Nicholls: Winning it All
Having grown up in Gloucestershire, Nicholls started out as a jockey, enjoying success in the 1980s with trainer David Barons. This included back-to-back wins in the Newbury Gold Cup, with Broadheath in 1986 and Playschool the year after. A broken leg put paid to Nicholls’ time as a jockey in 1989 after he was kicked by a horse.
Nicholl’s training career began in earnest in 1991 after serving as an assistant to Barons. From the outset he enjoyed success, with his first grade one victory coming in 1993 with See More Indians in the Feltham Novices’ Chase at Kempton.
1999 proved to be a defining year in Nicholls’ career. At the Cheltenham Festival, he won the Queen Mother Champion Chase, the Arkle Challenge Trophy and the coveted Gold Cup with a remarkable trio of winners. Cheltenham would prove to be a happy hunting ground for Nicholls’ horses – he boasted three Gold Cup winners in three successive years from 2007 to 2009.
But it’s the King George VI Chase at Kempton that will forever be associated with Nicholls. In total, he has had 11 winners in the race, including five wins in six years with Kauto Star between 2006 and 2011. In 2012, Nicholls added the elusive Grand National title to his list of achievements after Neptune Collonges won the famous race, ridden by Daryl Jacob.
It’s been a highly decorated career, and one that shows no signs of slowing down with Nicholls’ Clan des Obeaux winning the King George VI Chase in each of the last two years.
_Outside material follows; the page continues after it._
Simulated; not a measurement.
{"formula": "Sr2CaPd4As3", "space_group": "P-4m2", "property": "optical response and colour of a metal", "method": {"name": "r²SCAN", "program": "dft", "known_error": "In our tests on 21 metals, its reflectance near 633 nm missed the measured one by 4 percentage points in the median, but by 19 to 28 in copper, TiN and AuAl₂, and in an earlier test by 38 in VN."}, "notes": ["The spectrum is that of independent particles, without local fields or spin–orbit coupling. The free electrons' damping isn't calculated, but taken as 0.1 eV. The transitions between bands are smeared by 0.1 eV, and their lifetimes, which would smooth peaks and dips, are left out.", "A reflectance is a flat surface's at normal incidence, and the colour is that of its mirror reflection in daylight. They and ε are means over polarisations. The film is free-standing and has that mean ε, and the sunlight is AM1.5G. The sphere is far smaller than the wavelength, and a value for a range is a mean over photon energy. The dip is the lowest clear local minimum from 390 to 750 nm, and its place is only rough.", "The lowest plasmon is taken as the first energy at which ε₁ rises through zero with an ε₂ under 2, or under 5 if that zero is sharp. The strongest peak of energy loss can lie far higher. Over 8 eV ε₁ often grazes zero, so the plasmon can be many eV wide, and another zero could have counted. Its energy hasn't been tested against measurement."], "structure": {"cell": {"a": 4.318, "c": 11.304}, "sites": [["Sr", "2g", 0, 0.5, 0.2737], ["Ca", "1a", 0, 0, 0], ["Pd", "1c", 0.5, 0.5, 0.5], ["Pd", "1d", 0, 0, 0.5], ["Pd", "2g", 0, 0.5, 0.8418], ["As", "1b", 0.5, 0.5, 0], ["As", "2g", 0, 0.5, 0.6241]], "relaxed_in": "r²SCAN", "starting_structure": "a calculated one from the Alexandria database"}, "values": {"unscreened_plasma_energy_of_free_electrons_eV": 2.85, "polarisation_of_plasmon_and_onset": "none, as they are those of the mean ε", "lowest_plasmon_eV": 13.4, "interband_onset_eV": null, "reflectance_percent": {"450 nm": 39, "550 nm": 37, "633 nm": 44, "650 nm": 44}, "permittivity_at_633_nm": {"ε1": 2.9, "ε2": 10}, "dip_in_reflectance": {"wavelength_nm": 530, "reflectance_percent": 36}, "interband_ε2": {"0.5 eV": 43, "0.75 eV": 22, "1 eV": 17, "1.25 eV": 11, "1.5 eV": 13, "2 eV": 9.6, "3 eV": 12, "5 eV": 5.8}, "colour_CIELAB": {"L*": 69, "a*": 6, "b*": 0, "C*": 6}, "sunlight_absorbed_by_an_opaque_piece_percent": 55, "daylight_through_a_10_nm_film_percent": 44, "width_of_hyperbolic_range_eV": 0.0, "absorption_of_a_small_sphere_in_water_um2_per_um3": {"400 to 700 nm": 16, "700 to 1350 nm": 8.7}, "mean_interband_ε2_from_800_to_2500_nm": 18}, "ground_state": {"method": "r²SCAN", "program": "dft", "energy_above_hull_meV_per_atom": 108, "magnetic_order": "none"}, "notes_on_the_results": {"notes": ["The free electrons' plasma energy is 2.85 eV (2.9 across c and 2.8 along c). The mean ε₁ first rises through zero at 1.25 eV, but with an ε₂ of 12 that is too damped to count as a plasmon. The lowest zero that is sharp, or has little loss, is the plasmon at 13.40 eV.", "Up to 8 eV, the mean ε₂ of the transitions between bands has a local peak of 12 at 3.0 eV. It is already over 1 at 0.3 eV, the lowest energy that is looked at, so no onset is given. A clear window, in which it stays under 1 just above the plasmon, is looked for only where the plasmon lies under 5 eV.", "At 633 nm, by axis, ε is 8.2 + 9.4i across c and −7.8 + 11i along c. Depending on the polarisation, it reflects 35% across c and 62% along c, a contrast of 27 points.", "Between 0.5 and 5 eV, a small sphere of it in water absorbs with its most prominent peak at 1.24 eV, where its cross-section for each volume is 16 μm² per μm³ and ε is −1.6 + 5.8i for the polarisation that absorbs most. By 5 eV that cross-section has risen further, to 56. The sphere's plasmon needs ε₁ near −3.5 and a small ε₂.", "From 7.14 eV to 8 eV, the highest that is looked at, ε₁ is negative for one polarisation and positive for another, and that is the widest of several such stretches. But to count as hyperbolic it has to be larger in size than ε₂ in both, and no such range is 0.05 eV wide. Within that stretch it comes nearest at 7.64 eV, where ε is 0.58 + 4.2i across c and −0.56 + 4.0i along c."]}, "run_times": {"this_property": ["r²SCAN single point with independent-particle optics (10 atoms, 294 k-points, 147-point k-mesh for the optics, 171 bands, k·p interpolation between the k-points): 1.8 min on 4 vCPUs (Intel Xeon)."]}}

Henderson: Cheltenham Legend
Of course, Henderson is right up there with Nicholls in terms of his achievements. After competing as an amateur jockey in the late 1960s and early 1970s, Henderson began his training career in 1978, and has enjoyed great success in many famous races.
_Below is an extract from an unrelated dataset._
0.1397, 0.8142, 0.7331], ["O", 0.0923, 0.8267, 0.8447], ["Be", 0.3073, 0.4442, 0.8416], ["Sc", 0.8202, 0.4981, 0.9392], ["O", 0.4801, 0.1505, 0.9033], ["Sc", 0.8382, 0.6954, 0.7725], ["Sc", 0.1074, 0.1082, 0.6877], ["O", 0.095, 0.2295, 0.7286], ["Sc", 0.9926, 0.8361, 0.9346], ["Sc", 0.3181, 0.1562, 0.8742], ["Sc", 0.1088, 0.356, 0.8802], ["N", 0.982, 0.1284, 0.7869], ["Sc", 0.3725, 0.1844, 0.7313], ["Be", 0.786, 0.0169, 0.6743], ["O", 0.688, 0.5026, 0.9091], ["O", 0.6479, 0.0177, 0.6944], ["O", 0.1839, 0.8592, 0.6518], ["O", 0.8171, 0.8221, 0.741], ["O", 0.5214, 0.1864, 0.7055], ["N", 0.6812, 0.3595, 0.6535], ["Be", 0.5693, 0.1537, 0.8287], ["O", 0.0691, 0.8098, 0.7759], ["Sc", 0.6234, 0.8052, 0.7608]]}, "definitions": "The barrier for holes is the channel's valence edge less the insulator's, and that for electrons is the insulator's conduction edge less the channel's. By our own rule, the glass's valence edge passes over one filled level for every 20 anions, which in oxides usually puts it 0.2 to 0.7 eV under the highest, and with nitrogen can put it further. Its conduction edge passes over up to as many empty levels that are spread over fewer than ten atoms.", "run_times": ["r²SCAN and HSE06 on the channel's crystal (4 atoms): 11 s on 16 vCPUs (Intel Xeon).", "melt, quench and vibrations of the glass with PET-MAD, 6 runs (124 atoms): 1,016 to 3,190 s each on 4 vCPUs (AMD EPYC, Intel Xeon).", "r²SCAN relaxation of the glass in the DFT code, 6 runs (124 atoms): 239 to 608 s each on 16 vCPUs (Intel Xeon).", "levels of the glass in the DFT code, once with HSE06 and twice with dielectric-dependent PBE0, 6 runs (124 atoms): 340 to 691 s each on 16 vCPUs (Intel Xeon).", "melt and quench of the insulator on the channel with PET-MAD, 10 runs (304 atoms): 1,452 to 1,900 s each on 16 vCPUs (AMD EPYC).", "r²SCAN relaxation of the stack in the DFT code, 10 runs (394 atoms): 352 to 1,134 s each on 16 vCPUs (Intel Xeon)."]}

He won the Champion Hurdle at Cheltenham for three years running between 1985 and 1987 with See You Then. He’s had winners in the Cheltenham Gold Cup on two occasions, with Long Run in 2011 and Bobs Worth in 2013. Only Willie Mullins has had more winners at Cheltenham than Henderson among the sport’s active trainers.
Henderson’s success in the 1980s earned him the Champion Trainer title on two occasions, in the 1985-86 and 1986-87 seasons. The Grand National continues to prove elusive for Henderson, and he’ll undoubtedly be looking to add victory at the famous Aintree event to his list of achievements before his career comes to an end.
Respect and Rivalry
As two of horse racing’s most successful and talented trainers, Nicholls and Henderson have an enjoyed a great rivalry. Most recently, this has taken the form of Nicholl’s Cyrname battling it out with Altior, trained by Henderson. Altior had enjoyed a fine winning run over many months up until autumn 2019, but that was put to an end by Cyrname at Ascot in November.
Despite this competitive element, there is a great respect between the two, as you would expect given their achievements in the sport. Horse racing is a sport defined by winners and losers, and Nicholls and Henderson have showed over multiple decades that they have what it takes to train those winners on a consistent basis.